TASK PROMPT =
The entries below contain a line with "formula & symmetry" and a line with "BiSbTeSe2 & R3m, #160". Quote exactly those two lines and all lines between them.

= = =

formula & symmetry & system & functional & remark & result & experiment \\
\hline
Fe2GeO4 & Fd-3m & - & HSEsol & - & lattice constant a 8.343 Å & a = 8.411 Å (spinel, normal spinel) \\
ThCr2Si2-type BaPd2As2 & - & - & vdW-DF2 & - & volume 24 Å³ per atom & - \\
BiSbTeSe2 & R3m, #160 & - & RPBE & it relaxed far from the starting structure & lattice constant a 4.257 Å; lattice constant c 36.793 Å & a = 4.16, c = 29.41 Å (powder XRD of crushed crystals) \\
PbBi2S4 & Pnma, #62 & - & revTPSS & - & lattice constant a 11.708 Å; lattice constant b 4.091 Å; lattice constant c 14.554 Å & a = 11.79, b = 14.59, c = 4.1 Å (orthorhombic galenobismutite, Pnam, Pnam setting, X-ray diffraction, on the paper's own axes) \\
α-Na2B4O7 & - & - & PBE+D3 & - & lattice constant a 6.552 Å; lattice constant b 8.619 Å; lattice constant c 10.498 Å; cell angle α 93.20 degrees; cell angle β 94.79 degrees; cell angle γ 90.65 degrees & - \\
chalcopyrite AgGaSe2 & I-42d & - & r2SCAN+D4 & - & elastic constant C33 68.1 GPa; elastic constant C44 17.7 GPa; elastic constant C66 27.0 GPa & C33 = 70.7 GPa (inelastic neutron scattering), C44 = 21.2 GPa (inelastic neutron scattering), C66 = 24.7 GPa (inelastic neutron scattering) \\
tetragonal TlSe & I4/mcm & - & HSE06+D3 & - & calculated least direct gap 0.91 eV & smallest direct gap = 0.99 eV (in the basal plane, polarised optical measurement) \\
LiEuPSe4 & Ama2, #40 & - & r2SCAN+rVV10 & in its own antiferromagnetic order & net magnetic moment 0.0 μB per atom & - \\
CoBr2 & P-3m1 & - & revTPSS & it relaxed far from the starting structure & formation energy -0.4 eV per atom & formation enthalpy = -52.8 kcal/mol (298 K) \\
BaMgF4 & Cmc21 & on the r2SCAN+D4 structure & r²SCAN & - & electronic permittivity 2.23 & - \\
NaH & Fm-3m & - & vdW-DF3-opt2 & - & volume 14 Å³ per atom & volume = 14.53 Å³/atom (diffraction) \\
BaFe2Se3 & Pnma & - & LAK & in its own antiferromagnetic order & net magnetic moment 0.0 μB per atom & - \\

= = =

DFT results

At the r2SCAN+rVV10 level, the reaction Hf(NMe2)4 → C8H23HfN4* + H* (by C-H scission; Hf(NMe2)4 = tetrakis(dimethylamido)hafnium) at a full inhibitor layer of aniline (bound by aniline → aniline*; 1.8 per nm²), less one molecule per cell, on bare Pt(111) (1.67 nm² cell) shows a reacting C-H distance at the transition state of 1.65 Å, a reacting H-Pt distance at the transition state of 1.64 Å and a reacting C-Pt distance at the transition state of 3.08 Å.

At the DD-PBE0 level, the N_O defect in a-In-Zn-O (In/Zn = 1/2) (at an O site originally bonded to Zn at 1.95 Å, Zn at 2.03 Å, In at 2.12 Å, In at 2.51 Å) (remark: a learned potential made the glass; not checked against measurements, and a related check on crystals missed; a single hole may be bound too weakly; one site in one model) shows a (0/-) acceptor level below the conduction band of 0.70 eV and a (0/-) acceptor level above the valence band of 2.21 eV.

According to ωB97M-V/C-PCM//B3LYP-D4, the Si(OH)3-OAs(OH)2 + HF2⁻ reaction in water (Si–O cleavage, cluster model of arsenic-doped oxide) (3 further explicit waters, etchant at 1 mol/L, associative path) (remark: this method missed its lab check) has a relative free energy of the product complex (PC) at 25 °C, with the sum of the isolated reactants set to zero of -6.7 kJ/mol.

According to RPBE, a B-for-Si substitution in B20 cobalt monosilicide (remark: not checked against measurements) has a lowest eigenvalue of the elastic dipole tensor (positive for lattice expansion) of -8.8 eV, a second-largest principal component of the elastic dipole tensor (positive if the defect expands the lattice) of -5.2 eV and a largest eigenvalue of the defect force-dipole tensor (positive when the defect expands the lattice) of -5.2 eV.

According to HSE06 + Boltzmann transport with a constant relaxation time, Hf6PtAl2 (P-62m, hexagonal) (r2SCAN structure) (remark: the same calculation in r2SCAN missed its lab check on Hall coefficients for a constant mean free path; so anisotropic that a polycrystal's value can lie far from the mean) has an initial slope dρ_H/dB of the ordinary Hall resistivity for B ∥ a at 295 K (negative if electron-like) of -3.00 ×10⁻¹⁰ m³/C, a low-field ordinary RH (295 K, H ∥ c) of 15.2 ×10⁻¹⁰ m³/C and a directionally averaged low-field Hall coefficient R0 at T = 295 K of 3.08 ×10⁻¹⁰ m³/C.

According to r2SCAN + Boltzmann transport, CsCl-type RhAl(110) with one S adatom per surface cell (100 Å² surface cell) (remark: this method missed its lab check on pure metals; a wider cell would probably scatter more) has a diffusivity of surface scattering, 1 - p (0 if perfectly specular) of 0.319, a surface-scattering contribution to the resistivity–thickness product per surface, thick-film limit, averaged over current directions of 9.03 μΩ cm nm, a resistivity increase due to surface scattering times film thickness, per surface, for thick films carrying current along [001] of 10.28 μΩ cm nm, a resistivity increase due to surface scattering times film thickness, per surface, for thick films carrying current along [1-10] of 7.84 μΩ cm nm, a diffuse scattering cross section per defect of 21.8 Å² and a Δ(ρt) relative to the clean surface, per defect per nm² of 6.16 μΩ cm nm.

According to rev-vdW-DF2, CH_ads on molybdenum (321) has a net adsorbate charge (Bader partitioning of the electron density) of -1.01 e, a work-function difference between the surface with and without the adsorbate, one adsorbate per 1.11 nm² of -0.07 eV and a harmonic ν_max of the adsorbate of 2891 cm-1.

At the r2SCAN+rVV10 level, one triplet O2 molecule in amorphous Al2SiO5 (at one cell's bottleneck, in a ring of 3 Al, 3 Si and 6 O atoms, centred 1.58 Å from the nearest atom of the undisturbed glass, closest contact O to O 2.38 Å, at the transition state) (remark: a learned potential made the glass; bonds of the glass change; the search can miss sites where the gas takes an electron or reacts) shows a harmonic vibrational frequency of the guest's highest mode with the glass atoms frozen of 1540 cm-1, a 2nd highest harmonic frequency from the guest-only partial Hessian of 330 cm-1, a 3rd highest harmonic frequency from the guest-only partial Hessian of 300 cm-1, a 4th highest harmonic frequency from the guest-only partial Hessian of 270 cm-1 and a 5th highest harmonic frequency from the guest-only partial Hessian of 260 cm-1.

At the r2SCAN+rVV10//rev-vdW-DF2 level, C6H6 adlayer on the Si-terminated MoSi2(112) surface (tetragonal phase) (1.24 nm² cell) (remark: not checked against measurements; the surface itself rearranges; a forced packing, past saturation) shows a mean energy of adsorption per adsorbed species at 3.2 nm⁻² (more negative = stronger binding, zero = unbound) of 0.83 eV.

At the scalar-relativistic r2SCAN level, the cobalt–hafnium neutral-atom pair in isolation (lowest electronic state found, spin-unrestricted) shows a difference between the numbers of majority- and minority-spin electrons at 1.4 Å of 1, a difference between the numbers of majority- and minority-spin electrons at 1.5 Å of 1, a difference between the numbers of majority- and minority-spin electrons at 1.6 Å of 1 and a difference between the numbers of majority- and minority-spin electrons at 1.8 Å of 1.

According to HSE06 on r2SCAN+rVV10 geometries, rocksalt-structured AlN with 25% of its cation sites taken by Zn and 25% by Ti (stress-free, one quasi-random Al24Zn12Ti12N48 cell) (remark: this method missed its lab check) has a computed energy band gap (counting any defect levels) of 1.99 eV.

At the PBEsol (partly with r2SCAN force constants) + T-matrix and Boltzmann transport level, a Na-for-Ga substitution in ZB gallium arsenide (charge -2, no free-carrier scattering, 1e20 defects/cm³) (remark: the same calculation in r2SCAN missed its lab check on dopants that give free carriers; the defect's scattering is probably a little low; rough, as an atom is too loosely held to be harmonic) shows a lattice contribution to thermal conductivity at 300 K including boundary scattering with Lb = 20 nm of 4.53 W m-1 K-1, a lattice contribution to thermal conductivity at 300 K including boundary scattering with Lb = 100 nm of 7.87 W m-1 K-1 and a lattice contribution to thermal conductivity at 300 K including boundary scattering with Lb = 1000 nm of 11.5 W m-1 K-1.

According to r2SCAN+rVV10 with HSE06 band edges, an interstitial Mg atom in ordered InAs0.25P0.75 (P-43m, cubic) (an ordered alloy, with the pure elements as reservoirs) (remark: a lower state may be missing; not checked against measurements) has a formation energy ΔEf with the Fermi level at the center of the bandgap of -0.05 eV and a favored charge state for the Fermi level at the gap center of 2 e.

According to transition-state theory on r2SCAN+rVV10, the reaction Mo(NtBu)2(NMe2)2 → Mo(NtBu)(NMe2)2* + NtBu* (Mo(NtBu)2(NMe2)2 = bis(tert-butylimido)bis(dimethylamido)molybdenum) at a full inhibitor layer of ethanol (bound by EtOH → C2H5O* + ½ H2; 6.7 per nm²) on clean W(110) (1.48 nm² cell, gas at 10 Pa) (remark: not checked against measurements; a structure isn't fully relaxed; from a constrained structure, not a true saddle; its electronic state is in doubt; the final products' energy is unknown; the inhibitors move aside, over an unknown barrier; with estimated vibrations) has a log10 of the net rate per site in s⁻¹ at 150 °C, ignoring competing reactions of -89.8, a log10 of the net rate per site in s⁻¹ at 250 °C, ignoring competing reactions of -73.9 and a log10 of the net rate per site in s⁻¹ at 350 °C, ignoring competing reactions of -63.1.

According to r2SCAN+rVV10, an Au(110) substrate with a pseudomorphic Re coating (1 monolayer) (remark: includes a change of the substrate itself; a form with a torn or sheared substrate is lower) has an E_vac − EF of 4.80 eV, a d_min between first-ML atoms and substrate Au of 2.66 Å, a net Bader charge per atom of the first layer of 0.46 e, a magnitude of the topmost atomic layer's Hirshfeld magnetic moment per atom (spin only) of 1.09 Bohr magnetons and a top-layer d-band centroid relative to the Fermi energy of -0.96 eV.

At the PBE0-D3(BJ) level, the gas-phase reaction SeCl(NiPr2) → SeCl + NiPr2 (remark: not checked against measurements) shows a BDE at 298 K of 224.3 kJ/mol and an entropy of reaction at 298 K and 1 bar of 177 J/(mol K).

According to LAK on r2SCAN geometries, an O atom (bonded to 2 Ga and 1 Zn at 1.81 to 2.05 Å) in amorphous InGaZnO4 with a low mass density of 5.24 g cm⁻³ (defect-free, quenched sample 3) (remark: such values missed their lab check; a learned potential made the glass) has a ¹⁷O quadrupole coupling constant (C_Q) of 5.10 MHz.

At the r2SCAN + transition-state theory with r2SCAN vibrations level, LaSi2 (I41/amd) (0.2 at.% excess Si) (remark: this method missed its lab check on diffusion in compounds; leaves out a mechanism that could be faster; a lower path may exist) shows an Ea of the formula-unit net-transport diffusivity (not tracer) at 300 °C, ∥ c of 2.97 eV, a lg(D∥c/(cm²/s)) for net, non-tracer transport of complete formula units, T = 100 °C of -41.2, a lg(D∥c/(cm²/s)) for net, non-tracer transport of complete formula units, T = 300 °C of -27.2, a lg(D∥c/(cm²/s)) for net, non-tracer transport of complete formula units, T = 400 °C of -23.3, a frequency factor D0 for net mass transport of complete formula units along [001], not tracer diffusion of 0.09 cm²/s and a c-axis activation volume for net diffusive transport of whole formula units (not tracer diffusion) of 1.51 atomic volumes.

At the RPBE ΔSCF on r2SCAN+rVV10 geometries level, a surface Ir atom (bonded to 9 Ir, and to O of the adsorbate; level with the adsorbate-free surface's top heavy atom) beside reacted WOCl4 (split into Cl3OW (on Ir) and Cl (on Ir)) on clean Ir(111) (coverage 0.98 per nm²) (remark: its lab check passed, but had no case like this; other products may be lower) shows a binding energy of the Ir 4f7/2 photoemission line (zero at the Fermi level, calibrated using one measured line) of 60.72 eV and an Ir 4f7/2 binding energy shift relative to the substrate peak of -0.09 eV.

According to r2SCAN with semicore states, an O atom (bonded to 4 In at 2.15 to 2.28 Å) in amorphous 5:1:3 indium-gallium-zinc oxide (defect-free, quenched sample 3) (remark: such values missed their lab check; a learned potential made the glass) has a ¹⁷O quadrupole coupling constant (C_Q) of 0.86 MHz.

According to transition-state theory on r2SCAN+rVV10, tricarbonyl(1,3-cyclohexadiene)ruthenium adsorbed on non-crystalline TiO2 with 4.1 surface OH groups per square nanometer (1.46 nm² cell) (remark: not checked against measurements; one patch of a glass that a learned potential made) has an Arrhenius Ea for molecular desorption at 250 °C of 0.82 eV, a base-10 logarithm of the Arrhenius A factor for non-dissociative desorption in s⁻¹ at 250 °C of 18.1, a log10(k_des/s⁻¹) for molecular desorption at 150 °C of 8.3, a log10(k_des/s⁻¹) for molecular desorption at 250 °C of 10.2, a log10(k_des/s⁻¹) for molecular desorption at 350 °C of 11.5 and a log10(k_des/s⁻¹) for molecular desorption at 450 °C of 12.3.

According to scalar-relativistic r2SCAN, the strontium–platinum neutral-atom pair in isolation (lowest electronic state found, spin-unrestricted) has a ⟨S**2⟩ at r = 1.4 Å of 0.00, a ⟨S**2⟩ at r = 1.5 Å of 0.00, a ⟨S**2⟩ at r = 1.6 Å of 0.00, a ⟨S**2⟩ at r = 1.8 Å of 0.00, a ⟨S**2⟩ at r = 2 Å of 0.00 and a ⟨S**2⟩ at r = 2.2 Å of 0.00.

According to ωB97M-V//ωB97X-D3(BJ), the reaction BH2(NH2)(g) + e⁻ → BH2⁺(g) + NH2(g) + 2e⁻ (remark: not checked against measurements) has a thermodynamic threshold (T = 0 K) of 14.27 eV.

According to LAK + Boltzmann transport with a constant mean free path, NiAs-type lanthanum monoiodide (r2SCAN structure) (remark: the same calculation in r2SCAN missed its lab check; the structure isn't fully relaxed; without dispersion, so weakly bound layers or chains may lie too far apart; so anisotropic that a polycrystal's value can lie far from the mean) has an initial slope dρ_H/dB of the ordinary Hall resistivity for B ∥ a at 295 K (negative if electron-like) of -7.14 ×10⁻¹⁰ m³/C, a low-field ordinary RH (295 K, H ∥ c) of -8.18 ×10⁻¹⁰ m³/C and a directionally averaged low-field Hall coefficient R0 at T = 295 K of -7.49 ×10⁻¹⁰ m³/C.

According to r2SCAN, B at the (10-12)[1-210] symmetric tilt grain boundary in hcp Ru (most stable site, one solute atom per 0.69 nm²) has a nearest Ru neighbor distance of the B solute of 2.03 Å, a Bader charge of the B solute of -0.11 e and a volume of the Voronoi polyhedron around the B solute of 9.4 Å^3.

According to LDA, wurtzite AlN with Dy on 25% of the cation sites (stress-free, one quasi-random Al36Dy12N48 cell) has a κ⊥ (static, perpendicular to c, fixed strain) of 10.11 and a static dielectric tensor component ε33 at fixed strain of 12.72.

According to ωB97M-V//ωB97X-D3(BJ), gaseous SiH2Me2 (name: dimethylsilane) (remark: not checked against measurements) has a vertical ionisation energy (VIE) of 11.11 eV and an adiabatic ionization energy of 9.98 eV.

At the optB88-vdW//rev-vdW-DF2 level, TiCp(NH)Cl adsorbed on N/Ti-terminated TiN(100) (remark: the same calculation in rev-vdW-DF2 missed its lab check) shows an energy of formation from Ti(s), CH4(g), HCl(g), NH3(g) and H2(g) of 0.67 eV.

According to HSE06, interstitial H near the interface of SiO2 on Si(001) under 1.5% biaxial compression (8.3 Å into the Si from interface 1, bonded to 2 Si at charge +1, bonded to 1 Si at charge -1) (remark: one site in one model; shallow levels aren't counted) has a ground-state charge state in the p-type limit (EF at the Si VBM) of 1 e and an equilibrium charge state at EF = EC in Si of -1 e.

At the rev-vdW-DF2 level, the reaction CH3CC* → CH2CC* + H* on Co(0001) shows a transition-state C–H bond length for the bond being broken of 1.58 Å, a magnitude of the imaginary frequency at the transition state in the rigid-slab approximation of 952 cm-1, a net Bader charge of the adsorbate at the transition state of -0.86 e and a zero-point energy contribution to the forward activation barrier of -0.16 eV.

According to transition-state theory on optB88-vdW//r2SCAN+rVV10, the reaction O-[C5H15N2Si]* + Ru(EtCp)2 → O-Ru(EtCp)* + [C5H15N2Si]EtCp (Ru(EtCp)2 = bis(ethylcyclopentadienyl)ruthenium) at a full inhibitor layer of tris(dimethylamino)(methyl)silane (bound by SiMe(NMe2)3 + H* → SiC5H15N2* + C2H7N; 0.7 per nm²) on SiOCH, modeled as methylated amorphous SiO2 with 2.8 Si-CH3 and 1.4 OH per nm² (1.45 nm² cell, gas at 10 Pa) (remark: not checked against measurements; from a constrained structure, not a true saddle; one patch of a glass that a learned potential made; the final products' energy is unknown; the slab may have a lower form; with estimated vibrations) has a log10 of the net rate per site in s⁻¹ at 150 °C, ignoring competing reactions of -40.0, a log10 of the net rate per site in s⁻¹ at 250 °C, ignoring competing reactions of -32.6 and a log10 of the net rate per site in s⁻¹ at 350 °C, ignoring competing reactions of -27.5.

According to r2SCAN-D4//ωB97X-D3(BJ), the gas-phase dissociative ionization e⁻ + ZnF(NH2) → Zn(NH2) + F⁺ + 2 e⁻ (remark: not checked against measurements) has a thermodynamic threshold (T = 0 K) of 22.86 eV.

= = =

RESPONSE FOR THIS EXERCISE =
formula & symmetry & system & functional & remark & result & experiment \\
\hline
Fe2GeO4 & Fd-3m & - & HSEsol & - & lattice constant a 8.343 Å & a = 8.411 Å (spinel, normal spinel) \\
ThCr2Si2-type BaPd2As2 & - & - & vdW-DF2 & - & volume 24 Å³ per atom & - \\
BiSbTeSe2 & R3m, #160 & - & RPBE & it relaxed far from the starting structure & lattice constant a 4.257 Å; lattice constant c 36.793 Å & a = 4.16, c = 29.41 Å (powder XRD of crushed crystals) \\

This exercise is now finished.